Sir, In your "Letters to the Editor" section (May 10th) Mr Sean Ryan wonders what was the medal which the Indian Sioux Chiel, Sitting Bull, was wearing on his death bed in 1890. It was the pro petri sede, given by Pope Pius IX to Lieutenant Myles Walter Keogh for his service in the Irish Battalion of St Patrick of the Papal army in 1860. After the struggle against the red shirts of Garibaldi, Myles Keogh, who was born in 1840 at Orchard, Co Carlow, went to America where he fought during the Civil War as ADC to General Stoneman of the Federal army. Following the defeat of the Confederacy, he was appointed as captain to the 7th US Cavalry and fought at the battle of Little Big Horn in 1876, where the Indian Sioux slaughtered all the soldiers and officers of General Custer's army. The Indian, Chief Sitting Bull, far from having been offered the pro petri sede medal by Myles Keogh, must, in all probability, have taken it from around the beck of the dead Irishman's body. The story is recalled in Maurice Hennessy's The Wild Geese, published in London by Sidgwick and Jackson, in 1973,
Mr Sean Ryan may be interested to hear that the Ireland Fund de France, which is the French branch of the International Confederation of the Ireland Fund, paid a vibrant homage, at its annual gala dinner, of February 16th, to the descendants of the Irish Wild Geese, who fought in the Irish Brigade in the service of France throughout the 17th and 18th centuries, in the Napoleonic wars and in the Franco Prussian war of 1870.

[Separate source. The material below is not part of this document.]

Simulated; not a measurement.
{"material": "amorphous Sn₆₉Ga₃₁ oxide", "family": "amorphous oxide semiconductors", "design": {"base": "Sn", "second": "Ga", "second_percent": 31, "third": null, "third_percent": 0, "fourth": null, "fourth_percent": 0}, "nominal_atomic_percent": {"Ga": 10.9, "O": 64.85, "Sn": 24.25}, "method": "The learned potential PET-MAD-S 1.6 cooled 6 melts of about 99 atoms (starting temperature 3200 to 3700 K) at 71 to 82 K/ps, with its pressure corrected to DFT's, to 45% of their starting temperature, and then to 300 K in a few ps. r²SCAN+rVV10 then relaxed each glass's atoms and volume at 0 K. Springs kept the hot anions from pairing. So fast a quench leaves more disorder than a real glass has, and the composition may really crystallise or unmix. VASP then calculated the cells in r²SCAN+rVV10 at one k-point, without spin. A cell counts as relaxed if no force is over 0.15 eV/Å. A learned potential proposes how the ions follow a strain or a field, and directions in which it slides are pinned. That can leave one cell's modulus a fifth too high. The moduli are Voigt's averages, an upper bound. Neighbours are counted within 1.32 times the cation's usual distance to its three nearest anions, and their means are over the cations. The mean bond length averages each kind of bond's median. The formation energy is from the elements' crystals and molecules, whose runs had their own cutoff and k-meshes, with no correction. The electrons' responses are plain r²SCAN's. The spectrum is of independent electrons on a finer mesh, with the empty bands raised by HSE06's shift. Tauc's line is fitted where α is 30,000 to 200,000 per cm, and no gap is given where it ends well below the cells' lowest transitions. The index is at 633 nm, from ε∞ in a finite field, with that spectrum's dispersion.", "check_against_measurements": {"summary": "Against measurements on dense films and bulk glasses of oxides and oxynitrides, this method's mean error, and its root-mean-square error in a change, were: density 1% low and 5% (45 cases); Young's modulus 18% low and 21% (29 cases); index 1% high and 3% (34 cases); dielectric constant κ 3% low and 37% (76 cases); Tauc gap 13% low and 23% (31 cases, and 1 with no value). Over amorphous materials of all sorts, they were 1% high and 2% for 50 bond lengths, and 1% high and 13% for 53 coordination numbers. No formation energy or thermal conductivity was compared.", "properties": {"density": {"bar": "met", "least_change_taken_as_resolved": "12%"}, "Young's modulus": {"bar": "missed, with an error in a change of 21% (23% among films), against a bar of 11% and 64% for predicting no change", "least_change_taken_as_resolved": "26%"}, "refractive index": {"bar": "missed, with an error in a change of 4.1% among films, against a bar of 3.5% and 19% for predicting no change", "least_change_taken_as_resolved": "7%"}, "dielectric constant κ": {"bar": "missed, with an error in a change of 37% (45% among films), against a bar of 15% and 90% for predicting no change", "least_change_taken_as_resolved": "57%"}, "mean bond length": {"bar": "missed, with an error in a change of 2.7% among films, against a bar of 2% and 22% for predicting no change", "least_change_taken_as_resolved": "4%"}, "mean coordination number": {"bar": "missed, with an error in a change of 13% (15% among films), against a bar of 10% and 69% for predicting no change", "least_change_taken_as_resolved": "17%"}}}, "density_g_per_cm3": {"mean": 6.247, "standard_error": 0.062, "cells": 6}, "youngs_modulus_gpa": {"mean": 131.549, "standard_error": 5.845, "cells": 5}, "static_dielectric_constant": {"mean": 14.389, "standard_error": 0.962, "cells": 4}, "mean_coordination": {"mean": 5.558, "standard_error": 0.032, "cells": 6}, "mean_bond_length_angstrom": {"mean": 2.024, "standard_error": 0.003, "cells": 6}, "formation_energy_ev_per_atom": {"mean": -1.806, "standard_error": 0.005, "cells": 6}, "reuss_lower_bound_on_youngs_modulus_gpa": 117.4, "neighbours": {"Ga": {"O": {"number": 4.766, "median_distance_angstrom": 1.901}}, "O": {"Ga": {"number": 0.794, "median_distance_angstrom": 1.901}, "Sn": {"number": 2.216, "median_distance_angstrom": 2.068}}, "Sn": {"O": {"number": 5.91, "median_distance_angstrom": 2.068}}}, "run_times": ["melt and quench on the learned potential PET-MAD-S 1.6 (with VASP's single points, to correct its pressure), 6 runs (97 to 102 atoms): 1,896 to 4,097 s each on 16 vCPUs (AMD EPYC, Intel Xeon).", "r²SCAN+rVV10 relaxation in VASP, 6 runs (97 to 102 atoms): 831 to 5,729 s each on 16 vCPUs (AMD EPYC, Intel Xeon).", "r²SCAN response to a field in VASP, 4 runs (97 to 102 atoms): 2,050 to 3,262 s each on 16 vCPUs (AMD EPYC, Intel Xeon).", "r²SCAN+rVV10 force constants in VASP, 4 runs (97 to 102 atoms): 1,554 to 1,872 s each on 16 vCPUs (AMD EPYC, Intel Xeon).", "r²SCAN+rVV10 elastic constants in VASP, 5 runs (97 to 102 atoms): 1,982 to 2,722 s each on 16 vCPUs (AMD EPYC, Intel Xeon).", "HSE06 levels in VASP, 4 runs (97 to 102 atoms): 248 to 545 s each on 16 vCPUs (AMD EPYC).", "r²SCAN optical spectrum in VASP, 4 runs (97 to 102 atoms): 1,118 to 2,251 s each on 16 vCPUs (AMD EPYC, Intel Xeon).", "r²SCAN+rVV10 elastic constants in VASP, with no result: 2,890 s on 16 vCPUs (AMD EPYC)."]}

It is indeed a fine gesture to recall their endeavours and sacrifices in a museum. As such anyone interested in strengthening Franco Irish relations should give wholehearted support to the proposed Wild Geese Heritage Museum and the Wild Geese Library at Portumna Castle. Yours, etc.,
Chairman,
Ireland Fund de France, Boulevard J. F. Kenedy, Antibes.